China admits patchy progress tackling soil, water pollution, with some rivers worsening
Efforts to tackle water pollution in China remain uneven with some areas worsening last year, while heavy metals and other pollutants continued to accumulate in Chinese soil, the Ministry of Environmental Protection said.
In a yearly work report, Chen Jining, head of the ministry told the National People’s Congress Standing Committee, a top Chinese decision making body, that overall air, water and soil pollutants had improved in 2016, according to a post on the congress website late on Monday.
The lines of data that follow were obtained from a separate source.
Simulation summary

Q: What does SG4 give for the (11-20) surface of InGaAs2 (R-3m) (9.6 Å film) (remark: doubtful: it includes the strain energy of another functional's geometry)?
A: The surface energy per unit area is 0.54 J/m².

Task: estimate the PBEsol result for the (110) surface of AlZnY2 (P4/mmm) (10.0 Å thick layer).
Answer: average DOS within approximately ±0.2 eV of the Fermi level 0.943 states/eV per atom

Q: What does PBEsol give for a neutral missing Cu atom (v(Cu)) (8-fold site) in Cu3Ta (P4/mmm) (32-atom cell, Cu-rich growth conditions)?
A: The ΔEf is 1.08 eV.

Task: estimate the r²SCAN+rVV10 result for a neutral Al vacancy (next to 5 Al, 4 Co and 4 Pt) in Co2PtNi2Al5 (P4mm) (40-atom cell, from the pure elements) (remark: doubtful: it includes the strain energy of another functional's geometry).
Answer: ΔEf 2.23 eV

Q: What does r2SCAN give for the (001) surface of Hf2TiNi2 (Immm) (4.2 Å film)?
A: The work function φ is 3.40 eV.

Q: What does HSE06 give for a neutral Y-on-Po antisite in YPo (Fm-3m) (32-atom cell)?
A: The average DOS within approximately ±0.4 eV of the Fermi level is 0.604 states/eV per atom.

Q: What does PBEsol+DMFT give for a neutral Mg-on-Pd antisite defect (Mg(Pd)) (site 3 of 4) in InPd9Mg2 (P4/mmm) (24-atom supercell)?
A: The largest long-lived d-shell local moment in the paramagnetic state is 0.031 μB and the maximum short-time (τ = 0) d-shell moment is 0.627 μB.

Task: estimate the PBEsol result for Cd at the In position (Cd(In)) (site 1 of 2) in In4AgZr5 (P4/mmm) (sublattice concentration 1/16).
Answer: average DOS within approximately ±0.4 eV of the Fermi level 0.693 states/eV per atom

Q: What does PET-MAD-S 1.6 (machine-learned potential) give for HgCdAgBSe4 (I-4)?
A: The arithmetic mean of the Voigt and Reuss shear moduli is 20.97 GPa, the Young's modulus (Voigt–Reuss–Hill average) is 56.26 GPa, the elastic constant C11 is 79.11 GPa, the elastic constant C12 is 48.92 GPa, the elastic constant C13 is 49.59 GPa and the elastic constant C33 is 78.55 GPa.

Q: What does HSE06 give for the (001) surface of ZnAg2F5 (Cmcm) (10.6 Å thick layer)?
A: The work function φ is 7.52 eV.

Task: estimate the PBEsol result for Nb2TaHf9O3 (P-3m1).
Answer: formation energy from the elements -1.07 eV atom⁻¹

Q: What does EAM (force field) give for Al6NiCo5 (P2/m)?
A: The atomic volume is 13.1 Å^3/atom.

Task: estimate the r2SCAN result for PbInTe (C2/m).
Answer: average DOS within approximately ±0.4 eV of the Fermi level 0.191 states/eV per atom

Task: estimate the r2SCAN result for the (100) surface of RhSbO4 (I41md) (9.8 Å film).
Answer: average DOS within approximately ±0.2 eV of the Fermi level 0.275 states/eV per atom

Q: What does vdW-DF3-opt1 give for VNiGa (I4mm)?
A: The average DOS within approximately ±0.2 eV of the Fermi level is 0.695 states/eV per atom and the ⟨vF⟩ is 2.824 10⁵ m/s.

Task: estimate the HISS+SOC result for the (100) surface of SnCs2Cl3Br (I4mm) (5.5 Å thick layer).
Answer: calculated Eg 3.99 eV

However, “Improvements in water quality are uneven, some bodies for water are worsening,” Chen said, noting that checks on water quality in northern China’s Liao River and Songhua River found more poor quality sections than in 2015.
Agricultural land soil quality “does not allow for optimism and the problem of soil pollution for industry, companies and nearby land is prominent”, Chen said.
Ministry samples found that 36.3 per cent of heavy polluting industries’ land and the surrounding soil did not meet government standards, he added.
Chen urged reporters in March to focus on overall trends, which showed China was making rapid progress in its anti-pollution efforts, even though serious problems remained.
China says it is confident it can win its “war on pollution” after strengthening legislation, beefing up its monitoring capabilities and cracking down on hundreds of polluting firms. The government says average air quality improved noticeably in 2016.
Chen also called in his work report for more to be done in the fight against air, water, and soil pollution, saying that although efforts to manage the environment were moving forward, the job is becoming more complex and difficult as time goes on.
China detained 720 people and received 33,000 tip-offs on environmental violations in 2016 and issued fines worth 440 million yuan (US$64 million), according to the report.
Air quality improved, Chen said, with 78.8 per cent of days being considered “good days”, up 2.1 percentage points from 2015.
But air quality in January and February of 2017 was markedly worse than a year earlier according to ministry data released in March.
At the time, high winter coal consumption combined with unfavourable weather conditions to create heavy smog buildups throughout northern China, forcing dozens of cities in the region to issue “red alerts” designed to curb industrial activity and thin traffic.